Penn State University's football team kicked off its final home football game of the year Saturday under a heavy police presence, days after the firing of its revered coach following a child sex abuse scandal.

On a crisp, sunny autumn day, police monitored roads and patrolled the area from the air. Fans wearing blue -- the colour associated with a stop child abuse campaign -- watched as their Nittany Lions team and opponents the University of Nebraska gathered at mid-field to pray together for all those who have suffered from child abuse.

It is the first game in more than four decades in which Penn State will not be led by Joe Paterno, who has a record 409 victories under his belt since 1966 and is one of the most respected coaches in U.S. college football.

Penn State interim head coach Tom Bradley, who said he had a flood of emotions going through his mind, gave a message to his team in an interview with the ESPN television network: Go out and represent Penn State in a proper manner.

Police, fans and university official were hoping to avoid a repeat of the mob violence that erupted Wednesday evening after university trustees fired Paterno, 84, and college president Graham Spanier.

Along with Paterno, assistant coach Mike McQueary is also absent after being put on paid administrative leave Friday.

McQueary has testified to a grand jury that he saw former assistant coach Gerald Jerry Sandusky rape a boy in the showers at a campus locker room in 2002 and said he reported what he saw to Paterno.

The university had earlier barred him from attending Saturday's game, citing multiple threats against him.
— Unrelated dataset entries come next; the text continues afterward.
Relaxed structures: Pt10GaAlP2

A uniaxial stress strained Pt10GaAlP2 along [100]. Positive strain is tensile. Indices refer to the conventional cell of the ordered crystal (Pmmm). On the tetragonal axes of the simpler crystal in which Al and Ga aren't told apart, [100] is of the type <100>. The atoms and the rest of the lattice relaxed, so that the only stress is the imposed one.

Pt10GaAlP2 (Pmmm), -1.5% uniaxial strain along [100], relaxed in PBEsol (VASP):
{"group": "Pmmm", "cell": {"a": 3.839, "b": 6.843, "c": 7.875}, "sites": [["Al", "1b", 0.5, 0, 0], ["Ga", "1d", 0.5, 0, 0.5], ["P", "2r", 0, 0.5, 0.2507], ["Pt", "2m", 0, 0.2885, 0], ["Pt", "2n", 0, 0.2871, 0.5], ["Pt", "2q", 0, 0, 0.246], ["Pt", "4v", 0.5, 0.2898, 0.249]]}

Pt10GaAlP2 (Pmmm), +1.5% uniaxial strain along [100], relaxed in PBEsol (VASP):
{"group": "Pmmm", "cell": {"a": 3.956, "b": 6.805, "c": 7.731}, "sites": [["Al", "1b", 0.5, 0, 0], ["Ga", "1d", 0.5, 0, 0.5], ["P", "2r", 0, 0.5, 0.2505], ["Pt", "2m", 0, 0.2897, 0], ["Pt", "2n", 0, 0.2892, 0.5], ["Pt", "2q", 0, 0, 0.2468], ["Pt", "4v", 0.5, 0.2874, 0.249]]}

Pt10GaAlP2 (Pmmm), +3% uniaxial strain along [100], relaxed in PBEsol (VASP):
{"group": "Pmmm", "cell": {"a": 4.014, "b": 6.792, "c": 7.664}, "sites": [["Al", "1b", 0.5, 0, 0], ["Ga", "1d", 0.5, 0, 0.5], ["P", "2r", 0, 0.5, 0.2504], ["Pt", "2m", 0, 0.2903, 0], ["Pt", "2n", 0, 0.2898, 0.5], ["Pt", "2q", 0, 0, 0.2469], ["Pt", "4v", 0.5, 0.286, 0.2491]]}

Pt10GaAlP2 (Pmmm), +3% uniaxial strain along [100], other dimensions held, relaxed in PBEsol (VASP):
{"group": "Pmmm", "cell": {"a": 4.014, "b": 6.822, "c": 7.802}, "sites": [["Al", "1b", 0.5, 0, 0], ["Ga", "1d", 0.5, 0, 0.5], ["P", "2r", 0, 0.5, 0.2505], ["Pt", "2m", 0, 0.2899, 0], ["Pt", "2n", 0, 0.2891, 0.5], ["Pt", "2q", 0, 0, 0.2464], ["Pt", "4v", 0.5, 0.2865, 0.249]]}

Relaxed point defects in Cs3SbO4 (Pnma)

Each is one defect in a periodic cell, named by the atoms that it adds and removes. Nearby atoms may have rearranged, and its site needn't be the most stable one. Unless it was free, the lattice is the bulk crystal's, which may come from another functional.

One O vacancy (Cs24O31Sb8), relaxed in r2SCAN+rVV10:
63
Lattice="0 9.1444 -6.7944 0 9.1444 6.7944 12.7683 18.2888 0" pbc="T T T"
Cs 0.962 11.232 -5.799
Cs 10.909 22.9 -4.832
Cs 10.823 27.368 -4.762
Cs 7.356 20.525 -4.414
O 7.776 23.543 -4.241
O 7.833 17.5 -4.09
O 2.989 15.92 -3.993
O 12.682 25.217 -3.83
O 0.071 11.392 -3.035
O 9.773 20.678 -2.854
O 5.024 13.041 -2.558
O 4.916 19.081 -2.621
Cs 5.352 16.063 -2.39
Cs 1.883 9.19 -1.985
Cs 1.857 13.723 -2.026
Sb 11.337 29.746 -1.886
Sb 11.367 20.642 -1.844
Sb 4.967 11.453 -1.548
Sb 4.909 20.628 -1.545
Cs 8.214 13.693 -1.42
Cs 8.22 22.844 -1.375
Cs 8.26 18.382 -1.329
Cs 8.254 27.514 -1.331
Cs 11.697 25.268 -1.108
O 11.358 31.347 -0.896
O 11.354 19.106 -0.751
O 11.541 22.208 -0.802
O 11.326 28.236 -0.758
O 3.402 11.435 -0.494
O 3.353 20.663 -0.473
O 6.457 11.42 -0.384
O 6.411 20.6 -0.393
O 6.294 16.026 0.383
O 9.348 16.003 0.446
O 6.343 25.249 0.362
O 9.384 25.178 0.486
O 1.44 17.472 0.646
O 1.374 8.433 0.902
O 1.398 14.369 0.883
Cs 0.969 11.387 0.982
Cs 4.41 9.074 1.345
Cs 4.519 13.763 1.35
Cs 4.481 18.243 1.305
Cs 4.668 22.93 1.409
Sb 7.798 15.978 1.527
Sb 7.818 25.164 1.542
Sb 1.423 6.66 1.667
Sb 1.421 15.999 1.823
Cs 10.864 22.927 2.046
Cs 11.019 27.325 2.093
Cs 7.359 20.509 2.365
O 7.742 23.538 2.493
O 7.804 17.504 2.635
O 2.962 16.05 2.917
O 0.019 6.776 3.002
O 0.05 11.429 3.741
O 9.781 20.57 3.836
O 4.98 19.077 4.13
O 4.944 13.05 4.204
Cs 5.402 16.061 4.396
Cs 1.859 9.11 4.516
Cs 1.833 13.657 4.661
Cs 11.784 25.191 5.71
Relaxed structures: La14InAl

One point defect at a time was put into La14InAl: Al interstitial; In interstitial. The perfect cell has 32 atoms. Its lattice was held, and the atoms relaxed.

La14InAl (P4/mmm), relaxed in r2SCAN:
{"group": "P4/mmm", "cell": {"a": 7.215, "c": 10.541}, "sites": [["Al", "1d", 0.5, 0.5, 0.5], ["In", "1b", 0, 0, 0.5], ["La", "1a", 0, 0, 0], ["La", "1c", 0.5, 0.5, 0], ["La", "2e", 0, 0.5, 0.5], ["La", "2f", 0, 0.5, 0], ["La", "8r", 0.2541, 0.2541, 0.2621]]}

La14InAl (P4/mmm), relaxed in PBEsol:
{"group": "P4/mmm", "cell": {"a": 7.082, "c": 10.147}, "sites": [["Al", "1d", 0.5, 0.5, 0.5], ["In", "1b", 0, 0, 0.5], ["La", "1a", 0, 0, 0], ["La", "1c", 0.5, 0.5, 0], ["La", "2e", 0, 0.5, 0.5], ["La", "2f", 0, 0.5, 0], ["La", "8r", 0.2534, 0.2534, 0.259]]}

A neutral Al interstitial in La14InAl (P4/mmm), 32-atom cell, relaxed in r2SCAN:
{"group": "I4/mmm", "cell": {"a": 10.203, "c": 21.083}, "sites": [["Al", "2a", 0, 0, 0], ["Al", "4e", 0, 0, 0.4384], ["In", "4c", 0, 0.5, 0], ["La", "4d", 0, 0.5, 0.25], ["La", "4e", 0, 0, 0.2637], ["La", "8f", 0.25, 0.25, 0.25], ["La", "8h", 0.2129, 0.2129, 0.5], ["La", "16n", 0, 0.2354, 0.1116], ["La", "16n", 0, 0.2789, 0.3744]]}

A neutral Al interstitial in La14InAl (P4/mmm), 32-atom cell, relaxed in PBEsol:
{"group": "I4/mmm", "cell": {"a": 10.015, "c": 20.294}, "sites": [["Al", "2a", 0, 0, 0], ["Al", "4e", 0, 0, 0.4374], ["In", "4c", 0, 0.5, 0], ["La", "4d", 0, 0.5, 0.25], ["La", "4e", 0, 0, 0.2608], ["La", "8f", 0.25, 0.25, 0.25], ["La", "8h", 0.2176, 0.2176, 0.5], ["La", "16n", 0, 0.2376, 0.1157], ["La", "16n", 0, 0.2783, 0.3731]]}

A neutral In interstitial in La14InAl (P4/mmm), 32-atom cell, relaxed in r2SCAN:
{"group": "I4mm", "cell": {"a": 10.203, "c": 21.083}, "sites": [["Al", "4b", 0, 0.5, 0.2524], ["In", "2a", 0, 0, 0.2062], ["In", "2a", 0, 0, 0.5206], ["In", "2a", 0, 0, 0.7547], ["La", "2a", 0, 0, 0.0157], ["La", "2a", 0, 0, 0.361], ["La", "4b", 0, 0.5, 0.0113], ["La", "8c", 0.2256, 0.2256, 0.2543], ["La", "8c", 0.2318, 0.2318, 0.5031], ["La", "8d", 0, 0.2426, 0.8728], ["La", "8d", 0, 0.2508, 0.642], ["La", "8d", 0, 0.2811, 0.1287], ["La", "8d", 0, 0.2995, 0.3777]]}

A neutral In interstitial in La14InAl (P4/mmm), 32-atom cell, relaxed in PBEsol:
{"group": "I4mm", "cell": {"a": 10.015, "c": 20.294}, "sites": [["Al", "4b", 0, 0.5, 0.2526], ["In", "2a", 0, 0, 0.2057], ["In", "2a", 0, 0, 0.5181], ["In", "2a", 0, 0, 0.7559], ["La", "2a", 0, 0, 0.013], ["La", "2a", 0, 0, 0.3592], ["La", "4b", 0, 0.5, 0.0128], ["La", "8c", 0.2309, 0.2309, 0.2549], ["La", "8c", 0.2353, 0.2353, 0.5031], ["La", "8d", 0, 0.2462, 0.8755], ["La", "8d", 0, 0.2476, 0.6379], ["La", "8d", 0, 0.28, 0.1289], ["La", "8d", 0, 0.296, 0.379]]}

Paterno said he was told that Sandusky engaged in sexually inappropriate behaviour with a young boy. He told his boss but did not call the police.

Sandusky, 67, ran the Second Mile charity program for at-risk children and retained access to Penn State facilities after his retirement in 1999. Prosecutors said he met all his alleged victims through the nonprofit group, which says it cut ties with him in 2008.

He was charged on November 5 with sexually abusing eight young boys over more than a decade. Former Penn State athletic director Tim Curley and former finance official Gary Schultz, were charged with failing to report an incident.

Sandusky, Curley and Schultz have all denied the charges.

TAILGATE PARTIES

Despite heavy security and signs outside the stadium saying police had found nothing after investigating an anonymous bomb threat at the stadium Friday night, the campus of 45,000 students in central Pennsylvania was exuberant with marching bands, cheering fans and tailgate parties.

Scott Doht, of Lyons, Nebraska, said he would be rooting for his home team and was looking forward to the game.

They've been very welcoming to us, said Doht, who flew in for the game. It means a lot to us. We feel like it's a good rivalry and we look forward to hosting them next year.

Jeff Beitinger, 34, of Sinking Spring, Pennsylvania, said the game is the first step towards healing the Penn State community and supporting the team.

Late Friday night, instead of the usual pregame rally, an estimated 10,000 students conducted an emotional candlelight vigil in front of the main administration building for the young boys who were victims of alleged sex abuse.

Sandusky was once considered a likely successor to Paterno.

Paterno has not been charged but one of his sons confirmed that his father had hired J. Sedgwick Wick Sollers, a prominent Washington criminal defence lawyer.

The scandal reverberated as far as Wall Street when ratings agency Moody's warned Friday of a possible credit downgrade for Penn State.

The agency said the scandal could lead to lawsuits and settlements, weaker student demand, declines in philanthropic giving, and significant management or governance changes.

Penn State's board of trustees Friday appointed Kenneth Frazier, the chief executive of drugmaker Merck & Co. and a Penn State alumnus, to head a special committee to investigate the events that lead up to the charges against Sandusky.